If the step finds an open circuit, then it gets reflected voltage in phase, current in antiphase, and when the step reaches the input again, the voltage doubles and the input current drops to zero. At low frequencies in the frequency domain, when the cable transit time is very short compared to the period of the signal, this open circuit behaviour looks capacitive at the input. With a short circuit on the output, the low frequency input behaviour looks inductive.

With a long line, the behaviour is more interesting. If the output is open circuit, then at a frequency for which the line is a quarter wavelength long, the input actually looks like a short circuit. This special line length is much used in filters and other components as this impedance transformation is so useful. However, whatever the frequency in the frequency domain, an open circuited 50 Ω line will never look like 50 Ω at the input, only short, open, inductive or capacitive depending on the length and frequency.

With a lossy line, the behaviour is more complicated. Once the series resistance becomes a significant fraction of the impedance, it can no longer be ignored. This is complicated by the fact that at RF, the skin depth effect increases the effective resistance.

• That isn't true at audio frequencies - the characteristic impedance changes - ask any telephone engineer. Jun 7, 2020 at 13:30
• Thanks Neil_UK. Lets take an example, to see if I get that right: For any given cable, if that specific cable is impedance matched, then the source sees only that Impedance ? The problem now is, that the impedance of that specific cable changes over frequency, right? So lets take the example of a 50 Ohm Coax System. What happens at a frequency of, lets say 80 Hz ? The Impedance of the cable itself is not 50 Ohm, and therefore the system is not impedance matched anymore, hence the source does not see 50 Ohm, but a capacitive Load. Is that correct? Jun 7, 2020 at 13:32
• @Jeres No. To a first approximation, the impedance of a well constructed simple cable is constant at all frequencies. 50 ohm cable is 50 ohm cable, whether at DC, 80 Hz, or 100 MHz. It's possible to make more complicated systems that behave like a cable over a limited range of frequencies, a telephone 'cable' for instance. To a second approximateion, losses do more interesting things. Jun 7, 2020 at 13:35
• This won't happen for any practical cable @Neil_UK Jun 7, 2020 at 13:37
• @Andyaka A telephone cable tends to be loaded to raise its effective impedance at low frequencies, it's arguably a system more complex than a simple cable. Jun 7, 2020 at 13:37

The impedance of a cable comes from the concept of an ideal cable (no resistance, no dielectric loss) with infinite length and constant properties over its length.

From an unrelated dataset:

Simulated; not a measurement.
{"formula": "BS", "space_group": "R-3m", "property": "infrared spectrum", "method": {"name": "r²SCAN+rVV10, from the harmonic vibrations at Γ and the Born charges, with the response to a field in r²SCAN", "program": "dft", "known_error": "In our tests of r²SCAN on 200 measured infrared and Raman lines of 41 crystals, half of the frequencies were within 1.6% and nine in ten within 7%, soft ones worst, but no intensity was compared with a measurement."}, "notes": ["By symmetry, the optical modes are 2A1g + 2Eg, seen in Raman spectra alone; and A2u + Eu, seen in infrared spectra alone.", "The lines are at their harmonic, transverse frequencies. Stability away from Γ wasn't calculated. Intensities are areas, averaged over directions and for a mole of the formula as it's written. A relative one has the largest as 100, and is null where symmetry forbids the line. Brackets give the direction of the field that is absorbed. Only the main shares of the kinetic energy are given. A line with no motion named may still stretch bonds.", "The remaining notes are on the crystal's structure and ground state.", "The gap in r²SCAN+rVV10 is typically 20 to 30% too narrow, by our tests."], "structure": {"cell": {"a": 3.05, "c": 20.446}, "sites": [["B", "6c", 0, 0, 0.0415], ["S", "6c", 0, 0, 0.251]], "relaxed_in": "r²SCAN+rVV10", "starting_structure": "a calculated one from the Open Quantum Materials Database"}, "values": {"infrared_active_lines": 2, "strongest_line_cm-1": 652, "its_intensity_km_per_mol": 338, "total_intensity_km_per_mol": 341, "highest_polar_longitudinal_frequency_cm-1": 707, "lines": [{"frequency_cm-1": 211, "symmetry": "Eg", "relative_intensity": null, "raman_active": true, "kinetic_energy": "S 84%, B 16%"}, {"frequency_cm-1": 322, "symmetry": "A1g", "relative_intensity": null, "raman_active": true, "kinetic_energy": "S 97%"}, {"frequency_cm-1": 652, "symmetry": "Eu (⊥ c)", "relative_intensity": 100, "raman_active": false, "kinetic_energy": "B 75%, S 25%", "motion": "shifts B₂ groups"}, {"frequency_cm-1": 685, "symmetry": "Eg", "relative_intensity": null, "raman_active": true, "kinetic_energy": "B 84%, S 16%", "motion": "turns B₂ groups"}, {"frequency_cm-1": 706, "symmetry": "A2u (∥ c)", "relative_intensity": 1, "raman_active": false, "kinetic_energy": "B 75%, S 25%", "motion": "shifts B₂ groups"}, {"frequency_cm-1": 1046, "symmetry": "A1g", "relative_intensity": null, "raman_active": true, "kinetic_energy": "B 97%", "motion": "stretches B–B"}]}, "ground_state": {"method": "r²SCAN+rVV10", "program": "dft", "energy_above_hull_meV_per_atom": 0, "magnetic_order": "none"}, "notes_on_the_results": {"notes": ["The Born charges, as means over directions and each element's atoms, are 0.85 for B and −0.85 for S."]}, "run_times": {"this_property": ["r²SCAN+rVV10 finite-difference Γ-point phonons with their ground state (4 atoms, 200 k-points): 7 s on 4 vCPUs (AMD EPYC 9R45).", "r²SCAN DFPT permittivity and Born charges with their ground state (4 atoms, 200 k-points, 200-point k-mesh for the density and further k-points of its own for the field's response): 9 s on 4 vCPUs (Intel Xeon 6975P-C).", "Together these used 64 vCPU-seconds."]}}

If you power such cable w/ DC, you will see a constant and finite current as the voltage change propagates along the cable and charges the capacity of the cable along. The cable is effectively a resistor.

You can power the same cable w/ AC - the cable will show the same resistance that emerges by the same mechanism.

If you cut the cable at some point and replace the rest of the infinite part with a resistor with the same resistance as the infinite cable, nothing will change from the power source point of view. The input side of the cable will still behave as the same resistor.

The cable is a frequency dependent impedance. Its impedance depends on its termination and its electrical length. At very low frequencies where the cable is electrically short, it seen as a capacitance, because the series inductance is just simply too small at very low frequencies to make the cable a distributed system. The frequency where it will show its nominal characteristic impedance is where the impedance of the series inductance starts to dominate over the series resistive impedance.